Interest in the country's largest and most beleaguered aircraft producer is finally starting to take off.
At least seven buyers are eyeing the debt-ridden LET Kunovice, a 1,120-employee company declared bankrupt four months ago.
Though those close to the deal are keeping the identities of the interested parties quiet, U.S.-based Pan Pacific Airways, a former LET customer, has acknowledged it's among the pack.
"We are keenly interested in taking over LET and leading it to revitalization," said its president, Randall Brink.

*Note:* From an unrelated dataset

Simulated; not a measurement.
{"formula": "BiTi8O7", "space_group": "Cmmm", "property": "dilute substitutional solute", "of": {"solute": "Al"}, "method": {"name": "r²SCAN supercell, relaxed in a fixed cell and corrected for its strain", "program": "dft", "known_error": "In pure non-magnetic metals, plain r²SCAN missed 22 measured heats of solution by 0.13 eV on average and up to 0.5, 32 changes of volume by 0.6 Å³ and up to 3.8, with transition metals' the worst, and 18 bindings with a vacancy by 0.07 eV and up to 0.2, and all three heats at saturation were 0.3 to 0.7 eV too high; no compound was checked; no magnet was checked in this functional."}, "notes": ["An element's sites are numbered in the order in which the structure lists them.", "The values leave out spin–orbit coupling.", "The remaining notes are on the crystal's structure and ground state.", "Without a U, r²SCAN can turn an insulating oxide or halide with moments into a metal."], "caution": "The crystal's structure or ground state is in some doubt; see the notes after the results.", "values": {"replaces": "Bi", "heat_of_solution_from_its_element_eV": -1.03, "chemical_potential_of_the_replaced_atom_for_that_heat_from_its_element_eV": -0.05, "heat_of_solution_at_saturation_eV": -0.4, "change_of_volume_Å3_per_solute_atom": -7.3}, "structure": {"cell": {"a": 7.791, "b": 16.871, "c": 3.021}, "sites": [["Bi", "2a", 0, 0, 0], ["Ti", "4h", 0.328, 0, 0.5], ["Ti", "4j", 0, 0.2957, 0.5], ["Ti", "8p", 0.184, 0.1713, 0], ["O", "2b", 0.5, 0, 0], ["O", "4j", 0, 0.1778, 0.5], ["O", "8q", 0.1777, 0.3795, 0.5]], "relaxed_in": "r²SCAN", "starting_structure": "a calculated one from the Materials Project"}, "ground_state": {"method": "r²SCAN", "program": "dft", "energy_above_hull_meV_per_atom": 28, "magnetic_order": "ferromagnetic", "kind_of_order_is_decided_in_this_method": false}, "notes_on_the_results": {"notes": ["One atom of Al took the place of one of Bi or Ti or O in a ferromagnetic supercell of 64 atoms that repeats every 9.8 Å, and the atoms were relaxed in the fixed cell. Each of seven unlike sites was calculated.", "Its heat of solution on Bi is −1.03 eV, counted from fcc Al (space group Fm-3m), so dissolving it gives off heat. By these energies the host lies above a mixture of other phases, and so can't grow in equilibrium. The conditions that those would set stand in for its growth, with a chemical potential, counted from the element at 0 K, of −0.05 eV for Bi. The heat would be 0.35 eV on Ti1, 0.90 eV on Ti3, 0.96 eV on Ti2, 1.96 eV on O1, 3.44 eV on O3 and 4.42 eV on O2. At saturation the heat on Bi is −0.40 eV, with chemical potentials, counted from the elements at 0 K, of −0.63 eV for Al and −0.05 eV for Bi, in equilibrium with solid Ti₅Bi₄ from Alexandria, solid Ti₈Bi₉ from the Materials Project, solid TiO from the Materials Project and solid Ti₃Al₂O from Alexandria. That heat depends on how stable solid Ti₅Bi₄ and solid Ti₃Al₂O really are, for which only a predicted structure was used. With little or no cost even then, it may dissolve far beyond the dilute limit, or form a compound that isn't listed. The host lies 28 meV per atom above its competing phases of other formulas, and is taken as level with them for the chemical potentials, which is a convention: setting them by the host and some of those phases could move a heat by many times that much.", "With the Al on Bi, relaxing moves the nearest atoms: 8 Ti by 0.12 Å inwards on average; 2 Bi by 0.14 Å inwards; 4 O by 0.01 Å inwards. The Al stays on the site, and as nearest neighbours has 8 Ti at 2.81 to 3.14 Å, 2 Bi at 2.88 Å and 4 O at 3.35 Å. By the cell's stress and the host's bulk modulus, each atom of Al would shrink the crystal by 7.3 Å³, or 59% of a mean atom's volume. For the fixed cell's strain, 0.03 eV has been taken off its energy there. The Al has next to no moment. It changes the crystal's net moment by −1.04 μB.", "On Ti1 the Al would change the volume by −2.1 Å³, and has 4 O at 1.82 to 1.91 Å. On Ti2 it would change the volume by −1.8 Å³, and has 3 O at 1.90 to 2.06 Å. On O1 it would change the volume by +4.2 Å³, ends 1.33 Å off the site, and has 4 O at 2.10 Å.", "With the Al on Ti3, a check fails. It changes the moments of atoms over 5.0 Å away by up to 0.6 μB, so the supercell has left the crystal's magnetic state. That bears only on a much dearer site's figure.", "No site between the atoms was calculated. Each cell was relaxed again after the Al had been pushed 0.3 Å off its place, so that no symmetry could hold it. That lowered the cell's energy by 1.17 eV for the lone Al on O1, and the results above are for that form. A lower form may still have been missed. Zero-point motion and the entropy of vibrations are left out.", "The remaining notes are on the crystal's structure and ground state.", "The magnetic order is undecided, since the lowest states are too close to rank with confidence. DFT often gives a metal weak moments that the real one lacks, so this one's may not be real."]}, "run_times": {"this_property": ["Choice of a supercell: 2 s on 16 vCPUs (AMD EPYC).", "r²SCAN single point (16 atoms, 768 k-points, spin-polarised): 1.9 min on 16 vCPUs (AMD EPYC).", "r²SCAN single point, 18 runs: from 90 s (64 atoms, 192 k-points) to 12 min (64 atoms, 192 k-points, spin-polarised) on 16 vCPUs (AMD EPYC), summing to 1.9 h.", "r²SCAN relaxation in a fixed cell, 23 runs (64 atoms, 3×3×3 k-mesh): from 78 s (spin-polarised, 9 steps) to 13 min (spin-polarised, 10 steps) on 16 vCPUs, summing to 2.1 h.", "Together these used 64 vCPU-hours.", "Its runs, timed or not, include those on the perfect crystal, but not any shared ones behind its elements' energies and its competing phases."]}}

12.07], [-10.58, 11.97, 12.03], [-8.95, 9.28, 12.63], [-11.07, 15.23, 12.63], [-13.02, 13.97, 14.58], [-8.12, 10.41, 14.58], [-15.52, 12.58, 14.58], [-5.77, 10.84, 14.58], [-10.89, 8.02, 14.58], [-14.44, 10.41, 14.58], [-9.21, 12.58, 14.58], [-12.08, 10.84, 14.58], [-8.95, 9.28, 16.53], [-11.07, 15.23, 16.53], [4.19, 5.94, 17.08], [-10.57, 11.89, 17.08], [-13.57, 12.54, 17.62], [-7.26, 12.54, 17.62], [-7.79, 10.29, 19.57], [-12.79, 13.7, 19.57], [-8.26, 7.46, 19.57], [-13.18, 16.06, 19.57], [-14.11, 10.29, 19.57], [-10.67, 7.75, 19.57], [-10.38, 13.41, 19.57], [-11.05, 10.11, 19.57], [-13.62, 12.54, 21.51], [-7.23, 12.48, 21.5], [0.16, 0.23, 22.21], [-10.62, 11.88, 22.08], [-8.95, 9.21, 22.62], [-11.24, 15.34, 22.43], [-13.67, 14.51, 23.81], [-8.22, 10.5, 24.48], [-15.05, 12.34, 24.94], [-5.86, 10.65, 24.67], [-10.51, 7.71, 24.89], [-10.28, 16.02, 24.53], [-9.16, 12.69, 24.54], [-12.1, 10.09, 24.11], [-9.08, 9.76, 26.58], [-11.65, 14.67, 26.1], [-11.38, 11.73, 26.33], [-11.79, 12.71, 52.99], [-9.01, 13.11, 51.27], [-11.52, 10.77, 51.68], [-13.44, 10.32, 50.25], [-11.5, 13.21, 49.15], [-11.08, 10.15, 47.83], [-11.78, 15.12, 47.75], [-9.87, 15.51, 46.4], [-11.91, 12.5, 45.53], [-8.95, 13.15, 44.11], [-11.63, 10.61, 44.11], [-13.5, 10.2, 42.69], [-11.46, 13.22, 41.83], [-11.05, 10.18, 40.41], [-11.75, 15.11, 40.41], [-9.87, 15.51, 38.99], [-11.91, 12.5, 38.13], [-8.95, 13.15, 36.71], [-11.63, 10.61, 36.71], [-13.5, 10.2, 35.29], [-11.46, 13.22, 34.43], [-11.0, 10.19, 32.96], [-11.77, 15.11, 33.0], [-9.89, 15.51, 31.58], [-11.92, 12.41, 30.53], [-8.79, 13.03, 29.68], [-11.59, 10.41, 29.26], [-13.45, 9.84, 27.85], [1.71, 3.19, 52.99], [-12.39, 15.49, 51.27], [-14.9, 13.15, 51.68], [0.06, 0.8, 50.25], [2.01, 3.69, 49.15], [-14.46, 12.53, 47.83], [1.72, 5.61, 47.75], [3.63, 5.99, 46.4], [1.59, 2.98, 45.53], [-12.33, 15.53, 44.11], [-15.01, 12.98, 44.11], [0.01, 0.69, 42.69], [2.05, 3.7, 41.83], [-14.43, 12.56, 40.41], [1.76, 5.59, 40.41], [3.63, 5.99, 38.99], [1.59, 2.98, 38.13], [-12.33, 15.53, 36.71], [-15.01, 12.98, 36.71], [0.01, 0.69, 35.29], [2.05, 3.7, 34.43], [-14.4, 12.55, 32.97], [1.78, 5.6, 33.01], [3.65, 5.94, 31.57], [1.58, 2.82, 30.56], [-12.25, 15.58, 29.2], [-15.24, 12.91, 28.99], [-0.34, 0.56, 27.78], [-1.66, 5.57, 52.99], [1.12, 5.98, 51.27], [-1.39, 3.63, 51.68], [-3.31, 3.18, 50.25], [-1.37, 6.07, 49.15], [-0.95, 3.01, 47.83], [-1.65, 7.99, 47.75], [0.26, 8.37, 46.4], [-1.78, 5.36, 45.53], [1.18, 6.02, 44.11], [-1.5, 3.47, 44.11], [-3.37, 3.07, 42.69], [-1.33, 6.08, 41.83], [-0.92, 3.04, 40.41], [-1.62, 7.97, 40.41], [0.26, 8.37, 38.99], [-1.78, 5.36, 38.13], [1.18, 6.02, 36.71], [-1.5, 3.47, 36.71], [-3.37, 3.07, 35.29], [-1.33, 6.08, 34.43], [-0.91, 3.0, 33.03], [-1.62, 8.02, 33.07], [0.26, 8.36, 31.6], [-1.75, 5.27, 30.7], [1.12, 5.9, 29.46], [-1.66, 3.2, 29.48], [-3.48, 2.97, 27.91], [-5.04, 7.95, 52.99], [-2.26, 8.36, 51.27], [-4.77, 6.01, 51.68], [-6.69, 5.56, 50.25], [-4.75, 8.45, 49.15], [-4.33, 5.39, 47.83], [-5.03, 10.37, 47.75], [-3.12, 10.75, 46.4], [-5.16, 7.74, 45.53], [-2.2, 8.4, 44.11], [-4.88, 5.85, 44.11], [-6.75, 5.44, 42.69], [-4.71, 8.46, 41.83], [-4.29, 5.42, 40.41], [-4.99, 10.35, 40.41], [-3.12, 10.75, 38.99], [-5.16, 7.74, 38.13], [-2.2, 8.4, 36.71], [-4.88, 5.85, 36.71], [-6.75, 5.44, 35.29], [-4.71, 8.46, 34.43], [-4.23, 5.48, 33.05], [-4.98, 10.39, 33.03], [-3.04, 10.93, 31.75], [-5.01, 8.0, 30.67], [-2.15, 9.1, 29.44], [-4.53, 6.11, 29.29], [-5.87, 6.29, 27.31], [-8.42, 10.33, 52.99], [-5.63, 10.73, 51.27], [-8.14, 8.39, 51.68], [-10.07, 7.94, 50.25], [-8.12, 10.83, 49.15], [-7.71, 7.77, 47.83], [-8.41, 12.74, 47.75], [-6.5, 13.13, 46.4], [-8.54, 10.12, 45.53], [-5.57, 10.77, 44.11], [-8.25, 8.23, 44.11], [-10.12, 7.82, 42.69], [-8.09, 10.84, 41.83], [-7.67, 7.8, 40.41], [-8.37, 12.73, 40.41], [-6.5, 13.13, 38.99], [-8.54, 10.12, 38.13], [-5.57, 10.77, 36.71], [-8.25, 8.23, 36.71], [-10.12, 7.82, 35.29], [-8.09, 10.84, 34.43], [-7.64, 7.87, 33.05], [-8.34, 12.8, 33.1], [-6.42, 13.06, 31.72], [-8.48, 9.84, 30.47], [-6.24, 9.52, 27.85], [-8.47, 7.66, 29.46], [-6.05, 12.86, 28.05]], "relaxed_positions_A": [[-4.18, 11.74, 7.49], [-5.47, 6.17, 7.78], [1.4, 6.45, 7.67], [0.52, 4.48, 9.74], [-4.41, 7.52, 9.47], [0.22, 1.63, 9.61], [-4.81, 9.91, 9.6], [-5.49, 4.1, 9.99], [-2.21, 1.81, 9.59], [-2.03, 7.35, 9.33], [-2.57, 4.15, 9.56], [-5.09, 6.59, 11.6], [1.19, 6.66, 11.59], [-8.43, 5.97, 12.07], [-2.13, 6.02, 12.03], [-0.51, 3.34, 12.63], [-2.63, 9.28, 12.63], [-4.58, 8.02, 14.58], [0.32, 4.46, 14.58], [-7.08, 6.63, 14.58], [2.67, 4.9, 14.58], [-2.45, 2.07, 14.58], [-5.99, 4.46, 14.58], [-0.76, 6.63, 14.58], [-3.64, 4.9, 14.58], [-0.51, 3.34, 16.53], [-2.63, 9.28, 16.53], [-4.26, 11.89, 17.08], [-2.13, 5.94, 17.08], [-5.13, 6.59, 17.62], [1.19, 6.59, 17.62], [0.65, 4.34, 19.57], [-4.35, 7.75, 19.57], [0.18, 1.51, 19.57], [-4.73, 10.11, 19.57], [-5.66, 4.34, 19.57], [-2.22, 1.81, 19.57], [-1.94, 7.46, 19.57], [-2.61, 4.17, 19.57], [-5.14, 6.54, 21.49], [1.22, 6.57, 21.5], [-4.3, 11.87, 22.07], [-2.0, 6.04, 22.12], [-0.16, 3.44, 22.92], [-2.72, 9.3, 22.6], [-4.85, 7.9, 24.12], [0.52, 5.0, 24.67], [-7.29, 6.51, 24.72], [2.86, 5.41, 24.69], [-2.0, 2.31, 25.16], [-2.01, 10.29, 24.7], [-0.68, 7.06, 24.62], [-3.81, 4.81, 24.43], [-0.13, 4.14, 26.78], [-3.1, 8.86, 26.4], [-2.55, 5.91, 26.79], [-12.63, 17.68, 7.49], [-13.91, 12.12, 7.78], [-7.05, 12.4, 7.67], [-7.93, 10.43, 9.74], [-12.85, 13.47, 9.47], [-8.23, 7.58, 9.61], [-13.25, 15.86, 9.6], [-13.94, 10.05, 9.99], [-10.65, 7.76, 9.59], [-10.47, 13.3, 9.33], [-11.01, 10.09, 9.56], [-13.53, 12.54, 11.6], [-7.25, 12.61, 11.59], [0.01, 0.02, 12.07], [-10.58, 11.97, 12.03], [-8.95, 9.28, 12.63], [-11.07, 15.23, 12.63], [-13.02, 13.97, 14.58], [-8.12, 10.41, 14.58], [-15.52, 12.58, 14.58], [-5.77, 10.84, 14.58], [-10.89, 8.02, 14.58], [-14.44, 10.41, 14.58], [-9.21, 12.58, 14.58], [-12.08, 10.84, 14.58], [-8.95, 9.28, 16.53], [-11.07, 15.23, 16.53], [4.19, 5.94, 17.08], [-10.57, 11.89, 17.08], [-13.57, 12.54, 17.62], [-7.26, 12.54, 17.62], [-7.79, 10.29, 19.57], [-12.79, 13.7, 19.57], [-8.26, 7.46, 19.57], [-13.18, 16.06, 19.57], [-14.11, 10.29, 19.57], [-10.67, 7.75, 19.57], [-10.38, 13.41, 19.57], [-11.05, 10.11, 19.57], [-13.62, 12.54, 21.52], [-7.24, 12.48, 21.5], [0.16, 0.24, 22.21], [-10.61, 11.89, 22.09], [-8.96, 9.21, 22.63], [-11.25, 15.34, 22.43], [-13.68, 14.51, 23.82], [-8.23, 10.5, 24.48], [-15.05, 12.33, 24.93], [-5.87, 10.64, 24.67], [-10.51, 7.71, 24.92], [-10.28, 16.01, 24.53], [-9.17, 12.7, 24.55], [-12.1, 10.09, 24.11], [-9.08, 9.76, 26.59], [-11.64, 14.68, 26.11], [-11.39, 11.72, 26.34], [-11.78, 12.73, 52.99], [-8.99, 13.14, 51.27], [-11.5, 10.79, 51.68], [-13.43, 10.34, 50.26], [-11.48, 13.23, 49.16], [-11.07, 10.17, 47.84], [-11.77, 15.15, 47.76], [-9.86, 15.53, 46.4], [-11.9, 12.52, 45.54], [-8.93, 13.18, 44.12], [-11.61, 10.63, 44.12], [-13.48, 10.22, 42.7], [-11.45, 13.24, 41.84], [-11.03, 10.2, 40.41], [-11.73, 15.13, 40.41], [-9.86, 15.53, 39.0], [-11.9, 12.52, 38.13], [-8.93, 13.18, 36.72], [-11.61, 10.63, 36.71], [-13.48, 10.22, 35.3], [-11.45, 13.24, 34.43], [-10.99, 10.18, 32.97], [-11.78, 15.12, 33.01], [-9.91, 15.5, 31.58], [-11.94, 12.4, 30.53], [-8.79, 13.02, 29.68], [-11.57, 10.4, 29.26], [-13.44, 9.83, 27.86], [1.73, 3.21, 52.99], [-12.37, 15.52, 51.27], [-14.88, 13.17, 51.68], [0.08, 0.82, 50.26], [2.03, 3.71, 49.16], [-14.44, 12.55, 47.84], [1.74, 5.63, 47.76], [3.65, 6.02, 46.4], [1.61, 3.0, 45.54], [-12.31, 15.56, 44.12], [-14.99, 13.01, 44.12], [0.02, 0.71, 42.7], [2.06, 3.72, 41.84], [-14.41, 12.58, 40.41], [1.78, 5.61, 40.41], [3.65, 6.02, 39.0], [1.61, 3.0, 38.13], [-12.31, 15.56, 36.72], [-14.99, 13.01, 36.71], [0.02, 0.71, 35.3], [2.06, 3.72, 34.43], [-14.39, 12.55, 32.98], [1.76, 5.61, 33.01], [3.64, 5.93, 31.59], [1.6, 2.81, 30.58], [-12.27, 15.59, 29.22], [-15.2, 12.9, 28.99], [-0.32, 0.6, 27.82], [-1.65, 5.59, 52.99], [1.14, 6.0, 51.27], [-1.37, 3.66, 51.68], [-3.29, 3.2, 50.26], [-1.35, 6.09, 49.16], [-0.94, 3.04, 47.84], [-1.63, 8.01, 47.76], [0.27, 8.4, 46.4], [-1.76, 5.38, 45.54], [1.2, 6.04, 44.12], [-1.48, 3.49, 44.12], [-3.35, 3.09, 42.7], [-1.31, 6.1, 41.84], [-0.9, 3.06, 40.41], [-1.6, 7.99, 40.41], [0.27, 8.4, 39.0], [-1.76, 5.38, 38.13], [1.2, 6.04, 36.72], [-1.48, 3.49, 36.71], [-3.35, 3.09, 35.3], [-1.31, 6.1, 34.43], [-0.9, 3.0, 33.02], [-1.66, 8.04, 33.08], [0.22, 8.36, 31.62], [-1.76, 5.23, 30.7], [1.12, 5.9, 29.48], [-1.58, 3.18, 29.46], [-3.44, 2.98, 27.93], [-5.02, 7.97, 52.99], [-2.24, 8.38, 51.27], [-4.75, 6.04, 51.68], [-6.67, 5.58, 50.26], [-4.73, 8.47, 49.16], [-4.31, 5.42, 47.84], [-5.01, 10.39, 47.76], [-3.1, 10.77, 46.4], [-5.14, 7.76, 45.54], [-2.18, 8.42, 44.12], [-4.86, 5.87, 44.12], [-6.73, 5.47, 42.7], [-4.69, 8.48, 41.84], [-4.28, 5.44, 40.41], [-4.98, 10.37, 40.41], [-3.1, 10.77, 39.0], [-5.14, 7.76, 38.13], [-2.18, 8.42, 36.72], [-4.86, 5.87, 36.71], [-6.73, 5.47, 35.3], [-4.69, 8.48, 34.43], [-4.24, 5.48, 33.05], [-5.0, 10.41, 33.05], [-3.07, 10.92, 31.75], [-5.0, 8.02, 30.65], [-2.14, 9.12, 29.43], [-4.5, 6.11, 29.31], [-5.87, 6.26, 27.35], [-8.4, 10.35, 52.99], [-5.62, 10.76, 51.27], [-8.12, 8.41, 51.68], [-10.05, 7.96, 50.26], [-8.11, 10.85, 49.16], [-7.69, 7.79, 47.84], [-8.39, 12.77, 47.76], [-6.48, 13.15, 46.4], [-8.52, 10.14, 45.54], [-5.56, 10.8, 44.12], [-8.24, 8.25, 44.12], [-10.11, 7.85, 42.7], [-8.07, 10.86, 41.84], [-7.65, 7.82, 40.41], [-8.35, 12.75, 40.41], [-6.48, 13.15, 39.0], [-8.52, 10.14, 38.13], [-5.56, 10.8, 36.72], [-8.24, 8.25, 36.71], [-10.11, 7.85, 35.3], [-8.07, 10.86, 34.43], [-7.62, 7.88, 33.06], [-8.37, 12.81, 33.11], [-6.44, 13.06, 31.74], [-8.49, 9.83, 30.47], [-6.23, 9.55, 27.83], [-8.42, 7.67, 29.44], [-6.03, 12.85, 28.08]], "largest_force_eV_per_A": 0.032}, "notes_on_the_results": {"warnings": ["The joined cell has rearranged, moving an atom of Ba in BaSe₃ by 2.1 Å, and another search could end elsewhere."]}, "run_times": ["structure search with the learned potential PET-MAD and D3 (252 atoms): 621 s on 16 vCPUs (AMD EPYC).", "r²SCAN+rVV10 potentials and edges of a bulk crystal in our DFT code, 2 runs (8 to 14 atoms): 6 to 10 s each on 16 vCPUs (AMD EPYC).", "HSE06 band edges of a bulk crystal in our DFT code, 2 runs (8 to 14 atoms): 14 to 23 s each on 16 vCPUs (AMD EPYC).", "r²SCAN+rVV10 relaxation of a slab in our DFT code, 3 runs (112 to 252 atoms): 134 to 981 s each on 16 vCPUs (AMD EPYC, Intel Xeon).", "r²SCAN+rVV10 single point of a slab in our DFT code (252 atoms): 993 s on 60 vCPUs (AMD EPYC).", "r²SCAN+rVV10 single point of a slab in our DFT code, 2 runs (112 to 140 atoms): 196 to 390 s each on 16 vCPUs (Intel Xeon)."]}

Pan Pacific -- the only American company interested, according to sources close to the deal -- is now going over a detailed turnaround plan with LET's forced administrator. It includes the formation of a new company, CzechAmerican Aero, which would take over LET's South Moravian operations should it win the bid, Brink said. There will also be the creation of a new, more qualified management team and the possible dumping of LET's Loadmaster aircraft, a project the current company's management pins many future hopes on.
LET's creditors began meeting Jan. 8 and started sifting through 102 claims worth 3.4 billion Kc ($91.9 million) -- a figure that doesn't include one significant chunk of LET's debts: wages. The majority of the company's 1,120 workers have been on forced leave for six months, and those who are left have been receiving only 60 percent of their salaries since December 1999.
The three-member creditors' committee will decide by the end of February which of LET's assets will be sold.
"I've reached an agreement with creditors to sell the functioning core of the company, including employees, stock, know-how and other intangible assets," said Zlatava Davidova, LET's forced administrator. The sale could be completed as soon as nine months from now, she added.
LET has been struggling since 1990, when its sales started falling as it faltered in a new environment of competition.
In 1998, U.S.-based Ayres Corp. bought into the faltering company, but it didn't lead to a significant improvement.
LET's employees haven't received about 40 percent of their wages for the last year, and as a result, LET's unions announced a strike alert in mid-June.
LET averted a strike, reaching a "standstill agreement" with Konsolidacni banka (KoB), the state-owned bailout bank and LET's major creditor. The agreement allowed LET to draw up a new business plan, enabling the company to operate until the end of 2000.
But KoB later withdrew the agreement, after Ayres failed to meet its obligations to boost LET's management and to bring in new financing.
Pan Pacific, ironically, was the company that filed the initial bankruptcy petition against LET, though it was quickly joined by LET's staff, Konsolidacni banka and the Prague-based Aircraft Research Institute.
Pan Pacific's Brink says LET has substantial untapped potential in its factory, but acknowledged that "no company coming into LET is going to realize watershed or windfall profits.
"But what I think will happen is what is already happening to a degree, and that is that interested parties, rather than slugging it out against each other, will find a way, through collaboration to either combine efforts, merge or propose to have LET divided in such a way that makes economic and practical sense," he said.